• _Exercise prompt_:
According to the article on financial crises and falling dominoes, which bank first reported mortgage-related losses in spring 2007?

• _Document section_:
....
Financial crises rarely arrive in a single, dramatic collapse. They build up over time, erupt in jolts, pause, then pick up again. Each headline might tell you things are stable or even safe, but history shows the dominoes fall one by one, not all at once. Jim Rickards, a veteran in economics and capital markets, puts it plainly: things are about to get a lot worse before they get better.
If you’re watching markets, holding assets, or just want to keep your money safe, understanding the cycles behind these crises can help you make smarter choices. Let’s break down Rickards’ insights on what’s really happening with the dollar, gold, interest rates, and why complacency is a risk all its own.
The Domino Effect in Financial Crises: It’s Never Just One Thing
Crises in finance work like a line of dominoes. They fall in order, sometimes with long pauses between each one. The story of the 2007–2008 financial crisis is a perfect example:
- Spring 2007: HSBC, a global bank, first reports mortgage-related losses.
- July–August 2007: Two Bear Stearns hedge funds collapse under the weight of high-risk mortgages.
- March 2008: Bear Stearns itself collapses.
- June 2008: Fannie Mae and Freddie Mac fail, both key players in US mortgages.
- August 2008: Congress steps in with a bailout.
- September 2008: Lehman Brothers files for bankruptcy.
While the public remembers Lehman’s downfall as the breaking point, these problems built up over almost 18 months. Each event knocked down another domino, spreading panic and loss through markets worldwide.
Rickards points out that today’s economic troubles aren’t over, not by a long shot. Too many people think the worst has passed, but the warning signs haven’t faded. “We’re in falling dominoes, it’s not over, it’ll get a lot worse and people should prepare for that but as usual they don’t… People are very complacent, Wall Street says it’s all good and people believe it, but they shouldn’t.”
Complacency is the biggest mistake: every crisis starts small and quietly, then grows into something bigger.
Tight Money and Rising Interest Rates: The Engine Behind the Trouble
A core part of Rickards’ warning involves the policy of tight money. When central banks lift interest rates, they make borrowing and investing more expensive. As of March 2022, US interest rates jumped from zero to five percent. Historical figures like Paul Volcker ramped rates into double digits decades ago, but even then, it took years.
As rates rise, the value of bonds falls. Bankers may hope losses are just on paper (“unrealized”), but the damage is real. In today’s financial system, confidence matters much more than the details on balance sheets. If investors, customers, or markets doubt a bank’s stability, that’s enough to trigger panic.
The Federal Reserve hasn’t signaled the end of their rate hikes either. Many experts on TV talk about a “pivot”—a belief that the Fed will pause or even cut rates soon. Rickards believes this thinking is wrong. Interest rates are likely to climb further, squeezing banks, borrowers, and investors for even longer.
Why does it matter?
- Underwater Bonds: Banks invested when rates were low. Now, as rates race higher, bond values sink, piling up losses.
- Poor Risk Management: Many bank managers either ignored or misunderstood the very real risks of a tougher policy. The Federal Reserve promised to keep raising rates to crush inflation. Banks should have prepared but didn’t.
....
• _Source material_:
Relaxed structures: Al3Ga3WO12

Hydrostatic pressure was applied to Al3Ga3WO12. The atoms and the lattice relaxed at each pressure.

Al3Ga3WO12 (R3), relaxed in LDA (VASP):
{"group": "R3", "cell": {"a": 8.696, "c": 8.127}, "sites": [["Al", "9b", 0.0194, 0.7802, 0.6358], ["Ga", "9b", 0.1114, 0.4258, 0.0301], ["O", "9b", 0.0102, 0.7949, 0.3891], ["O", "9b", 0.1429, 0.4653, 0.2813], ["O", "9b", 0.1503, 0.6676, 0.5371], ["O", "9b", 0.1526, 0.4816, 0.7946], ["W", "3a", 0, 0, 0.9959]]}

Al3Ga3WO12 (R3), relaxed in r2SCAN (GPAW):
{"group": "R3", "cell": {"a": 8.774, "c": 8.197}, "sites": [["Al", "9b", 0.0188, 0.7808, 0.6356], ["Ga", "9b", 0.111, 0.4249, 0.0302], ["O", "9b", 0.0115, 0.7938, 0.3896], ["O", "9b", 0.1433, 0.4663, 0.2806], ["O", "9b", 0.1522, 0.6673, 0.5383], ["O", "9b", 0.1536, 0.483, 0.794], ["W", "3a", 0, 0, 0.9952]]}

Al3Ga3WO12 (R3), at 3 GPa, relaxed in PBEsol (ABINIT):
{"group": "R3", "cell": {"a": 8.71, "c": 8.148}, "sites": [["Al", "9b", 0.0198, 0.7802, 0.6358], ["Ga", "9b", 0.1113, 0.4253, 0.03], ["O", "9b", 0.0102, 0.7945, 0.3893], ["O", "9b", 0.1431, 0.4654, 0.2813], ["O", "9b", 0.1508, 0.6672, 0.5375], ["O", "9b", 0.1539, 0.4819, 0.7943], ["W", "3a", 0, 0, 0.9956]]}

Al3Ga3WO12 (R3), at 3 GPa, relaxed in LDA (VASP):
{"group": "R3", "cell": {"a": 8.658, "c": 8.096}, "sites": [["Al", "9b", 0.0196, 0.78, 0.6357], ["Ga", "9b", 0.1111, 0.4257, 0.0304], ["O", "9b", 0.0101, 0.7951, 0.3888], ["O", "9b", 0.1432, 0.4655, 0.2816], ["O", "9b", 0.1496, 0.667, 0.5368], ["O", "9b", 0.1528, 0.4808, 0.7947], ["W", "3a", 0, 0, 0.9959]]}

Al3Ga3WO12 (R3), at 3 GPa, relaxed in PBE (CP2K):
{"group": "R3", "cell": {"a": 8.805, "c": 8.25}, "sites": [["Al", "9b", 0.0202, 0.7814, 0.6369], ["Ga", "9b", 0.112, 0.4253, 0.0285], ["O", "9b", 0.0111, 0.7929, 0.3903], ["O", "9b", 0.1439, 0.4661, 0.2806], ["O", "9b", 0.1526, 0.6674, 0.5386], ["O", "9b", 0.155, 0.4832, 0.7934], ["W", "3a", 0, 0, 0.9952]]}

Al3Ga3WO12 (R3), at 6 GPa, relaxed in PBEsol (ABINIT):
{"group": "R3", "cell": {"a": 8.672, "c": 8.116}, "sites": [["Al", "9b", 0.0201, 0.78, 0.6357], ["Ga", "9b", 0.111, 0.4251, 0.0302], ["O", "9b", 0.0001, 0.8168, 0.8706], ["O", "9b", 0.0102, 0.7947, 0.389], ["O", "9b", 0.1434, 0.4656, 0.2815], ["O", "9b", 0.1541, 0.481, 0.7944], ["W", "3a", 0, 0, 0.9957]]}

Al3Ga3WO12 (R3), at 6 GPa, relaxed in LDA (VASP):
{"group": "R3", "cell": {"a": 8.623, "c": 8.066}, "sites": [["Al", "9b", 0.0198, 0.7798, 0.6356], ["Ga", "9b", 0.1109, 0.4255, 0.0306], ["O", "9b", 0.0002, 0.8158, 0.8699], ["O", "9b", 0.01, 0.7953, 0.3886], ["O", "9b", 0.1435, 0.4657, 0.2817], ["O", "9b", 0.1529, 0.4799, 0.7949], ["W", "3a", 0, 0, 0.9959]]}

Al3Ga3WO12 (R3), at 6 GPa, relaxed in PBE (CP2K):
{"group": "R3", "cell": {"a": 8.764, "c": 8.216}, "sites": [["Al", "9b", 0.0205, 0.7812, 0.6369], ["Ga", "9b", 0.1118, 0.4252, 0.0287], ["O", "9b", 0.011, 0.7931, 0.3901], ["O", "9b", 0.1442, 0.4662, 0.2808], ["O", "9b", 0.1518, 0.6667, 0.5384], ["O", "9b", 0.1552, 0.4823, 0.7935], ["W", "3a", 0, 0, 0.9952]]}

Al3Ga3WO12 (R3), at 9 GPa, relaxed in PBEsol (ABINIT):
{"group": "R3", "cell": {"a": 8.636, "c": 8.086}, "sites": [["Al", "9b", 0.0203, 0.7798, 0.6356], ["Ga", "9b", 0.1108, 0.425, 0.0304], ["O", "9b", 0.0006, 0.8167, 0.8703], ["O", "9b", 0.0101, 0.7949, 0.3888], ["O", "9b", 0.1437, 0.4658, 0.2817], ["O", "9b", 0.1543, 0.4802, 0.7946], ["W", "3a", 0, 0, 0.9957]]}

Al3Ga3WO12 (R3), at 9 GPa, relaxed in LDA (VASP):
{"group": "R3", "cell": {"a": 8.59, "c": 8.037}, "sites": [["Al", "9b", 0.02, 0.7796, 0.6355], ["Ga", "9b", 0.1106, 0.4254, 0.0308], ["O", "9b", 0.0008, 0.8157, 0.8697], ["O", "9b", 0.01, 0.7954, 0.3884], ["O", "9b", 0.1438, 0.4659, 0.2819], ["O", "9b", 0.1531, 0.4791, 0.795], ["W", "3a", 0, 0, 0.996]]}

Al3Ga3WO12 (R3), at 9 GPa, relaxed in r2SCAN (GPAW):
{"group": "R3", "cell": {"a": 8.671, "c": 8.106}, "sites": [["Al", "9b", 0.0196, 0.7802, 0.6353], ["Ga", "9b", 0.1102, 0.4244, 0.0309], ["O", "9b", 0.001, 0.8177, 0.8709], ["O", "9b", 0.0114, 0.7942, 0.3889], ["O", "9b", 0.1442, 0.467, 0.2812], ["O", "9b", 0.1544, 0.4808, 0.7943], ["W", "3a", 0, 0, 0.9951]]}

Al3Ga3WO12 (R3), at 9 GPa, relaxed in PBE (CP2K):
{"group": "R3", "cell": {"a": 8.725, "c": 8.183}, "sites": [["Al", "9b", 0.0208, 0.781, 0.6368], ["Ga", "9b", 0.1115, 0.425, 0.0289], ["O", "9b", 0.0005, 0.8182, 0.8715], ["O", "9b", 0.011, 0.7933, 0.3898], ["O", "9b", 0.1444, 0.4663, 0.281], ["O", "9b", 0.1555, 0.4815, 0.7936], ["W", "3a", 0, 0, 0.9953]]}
....
• _The completed task_:
HSBC